• _Task requirements_:
**a.** Which variables are declared with "my" in the code of the Perl post about readdir? List all of them.
**b.** According to the Perl post about readdir, what error does the section of code always seem to generate when the number of files is large?

• _Provided text_:
-------

Readdir against large number of files

learningperl01 has asked for the wisdom of the Perl Monks concerning the following question:

Hello Perl experts,
I am pretty new to Perl and having a memory problem with my code. I have narrowed it down to the following section of code which always seems to generate the out of memory error when running.(when the number of files are large).

                opendir (TXT, "$processedDirPath") or die "Cannot open
+ $processedDirPath directory $!\n";
                while ( (my $matchingFiles = readdir(TXT)) ) {
                    if ( $matchingFiles =~ /\.rtsd001$/ ) {
                        my @fileContents;
                        my $UNMODIFIED;
                        my $MODIFIED;
                        open(UNMODIFIED, "<$processedDirPath/$matching
+Files") or die "Cannot open $UNMODIFIED for reading $!\n";
                        open(MODIFIED, ">$processedDirPath/$matchingFi
+les.old") or die "Cannot open $MODIFIED for writing $!\n";
                        while (<UNMODIFIED>) {
                            /STRUC20/ and @fileContents=(), next or pu
+sh @fileContents, $_; # All files that end in rtsd001 will need to be
+ modified.

-------

• _Information given_:
Computed values

HSE06 run on tetragonal B2NAs (P-4m2), [110] axis strained by +3%, remaining dimensions unchanged finished: calculated minimum vertical band gap = 0.679 eV
PBEsol run on hexagonal tantalum diboride, uniaxial strain ε = -2.4% along [11-20] finished: λ = 0.847, electron mean free path λ (300 K) = 6.623 nm
PBEsol+D3(BJ) run on rhombohedral AlBAs2 (R3m), under biaxial strain of +1.6% in the (0001) plane, other dimensions fixed finished: calculated minimum vertical band gap = 0.499 eV
WC run on α-Ti (P63/mmc), -0.8% biaxial strain in the (0001) plane (remark: without LO-TO splitting) finished: top zone-centre optical mode = 193 cm^-1
PBEsol run on tetragonal LaRhGe3 (I4mm) finished: length of lattice vector a = 4.399 Å, c = 10.02 Å, density = 7.876 g/cm^3, average distance from each atom to its closest neighbor = 2.570 Å; vs measured: a = 4.423 Å (single crystal, 300 K, single-crystal X-ray diffraction)
PBEsol run on TaNbMo2 (P2/m) finished: average distance from the Nb site to its 8 nearest neighbors = 2.767 Å
r2SCAN run on tetragonal TaWN (P4/nmm) finished: calculated E_gap = 0.00 eV
PBE0 run on tetragonal CdSc2Se4 (I-4) finished: calculated E_gap = 3.64 eV
TPSS run on CaCl2-type CaBr2 (Pnnm) finished: electron effective mass m* = 0.84 mₑ
PBEsol run on WGeSi (Fdd2) finished: electronic density of states near the Fermi level (within about 0.2 eV) = 0.378 states/eV per atom, isotropic shear modulus μ (Hill approximation) = 102.2 GPa, Hill-averaged Young's modulus = 263.5 GPa, directionally averaged bare plasma frequency = 3.477 eV, product of resistivity and electron mean free path, averaged over directions = 18.60 10⁻¹⁶ Ω m², Hill-averaged Poisson ratio = 0.290
PBE run on rutile-type PdF2 (P42/mnm) finished: volume per atom = 14.2 Å3/atom; vs measured: volume = 13.87 Å³/atom (diffraction)
PBEsol run on hexagonal KO (potassium peroxide) (P6_3/mmc) (remark: without LO-TO splitting) finished: top zone-centre optical mode = 808 cm^-1; vs measured: KO (Cmce): highest zone-centre phonon = 762 cm⁻¹ (powder, Raman)
PBEsol run on tetragonal TaAgCuAl (P4mm) (remark: doubtful) finished: λ = 0.187
PBE run on zinc-blende CdS (F-43m), -2.25% biaxial strain in the (111) plane finished: electron effective mass m* = 0.12 mₑ; vs measured: unstrained CdS (P63mc): electron mass = 0.21 m_e (average weighted mass)
PBEsol run on tetragonal TiTaRu2 (P4/mmm) finished: elastic constant C13 = 218.8 GPa, elastic constant C33 = 323.2 GPa, elastic constant C44 = 93.88 GPa, directionally averaged bare plasma frequency = 4.803 eV, in-plane Drude plasma frequency = 4.711 eV, Drude plasma energy ħω_p along the c axis = 4.982 eV
WC run on Mo (Im-3m) finished: volume per atom = 15.5 Å3/atom; vs measured: volume = 15.59 Å³/atom (diffraction)
PBEsol run on cubic FeAg3 (Pm-3m) (remark: not the ground state) finished: volume per atom = 15.7 Å3/atom
PET-OMAD-S (machine-learned potential) run on rhombohedral ZnSiN2 (zinc silicon nitride) (R-3m) finished: incompressibility = 259 GPa
PBEsol run on Zr2N2S (P-3m1), at 8 GPa finished: length of lattice vector a = 3.550 Å, c = 6.254 Å, density = 5.899 g/cm^3, average distance from each atom to its closest neighbor = 2.228 Å, shortest Zr–neighbor distance in the first coordination shell = 2.098 Å, longest Zr bond length in the first coordination shell = 2.153 Å; vs measured: Zr2N2S (P-3m1) at ambient pressure: a = 3.605, c = 6.421 Å (powder, diffraction)
r2SCAN run on rhombohedral WMoN (R3m) finished: in-plane ρλ product = 9.994 10⁻¹⁶ Ω m², out-of-plane (c-axis) ρλ product = 14.31 10⁻¹⁶ Ω m²
PET-OMAD-S (machine-learned potential) run on cubic ordered SrSe0.75S0.25 (Pm-3m) finished: incompressibility = 48 GPa
LDA run on tetragonal NbAl (I4_1/amd) finished: electronic density of states near the Fermi level (within about 0.2 eV) = 0.527 states/eV per atom, Fermi velocity averaged over the Fermi surface = 4.366 10⁵ m/s
HSE06@PBE run on tetragonal GaBP2 (P-4m2), under biaxial strain of +3% in the (001) plane, other dimensions fixed finished: calculated E_gap = 1.37 eV
PET-OMat-S (machine-learned potential) run on cubic Hg2S (Pn-3m) finished: volume per atom = 38.8 Å3/atom
r2SCAN run on trigonal TiRhAl2 (P3m1), with the lattice vectors of TiAgAl2 finished: in-plane ρλ product = 9.357 10⁻¹⁶ Ω m², out-of-plane (c-axis) ρλ product = 13.45 10⁻¹⁶ Ω m²
PBEsol run on hexagonal ordered Hf0.25Ti0.75B2 (P6/mmm) finished: density = 6.454 g/cm^3, average distance from each atom to its closest neighbor = 1.955 Å, length of lattice vector a = 6.096 Å, c = 3.267 Å, average distance from Ti to its 12 nearest neighbors = 2.394 Å, average distance from Hf to its 12 nearest neighbors = 2.421 Å
r2SCAN run on hexagonal HfTaN2 (P-6m2) finished: resistivity ρ at 300 K = 29.0 μΩ cm
r2SCAN run on B2 RuGa, under 6 GPa pressure finished: λ = 0.412, electron mean free path λ (300 K) = 6.795 nm
PBEsol run on tetragonal K4Li4TeS3 (I4mm) finished: incompressibility = 26 GPa
LAK run on trigonal GaAlBP3 (P3m1) finished: hole effective mass (harmonic mean over directions) = 0.304 mₑ
HSE06 run on cubic gallium arsenide, (001)-plane biaxial strain: -3% finished: calculated E_gap = 1.55 eV; vs measured: unstrained GaAs (F-43m): band gap = 1.4 eV (300 K)
PBE+D3 run on cubic boron arsenide (F-43m), (001)-plane biaxial strain: -2.4% finished: calculated minimum vertical band gap = 3.120 eV; vs measured: unstrained BAs (F-43m): smallest direct gap = 4.12 eV (298 K, ellipsometry)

-------

• _Answers to the exercise_:
**a.**
- $matchingFiles
- @fileContents
- $UNMODIFIED
- $MODIFIED

**b.** The out of memory error.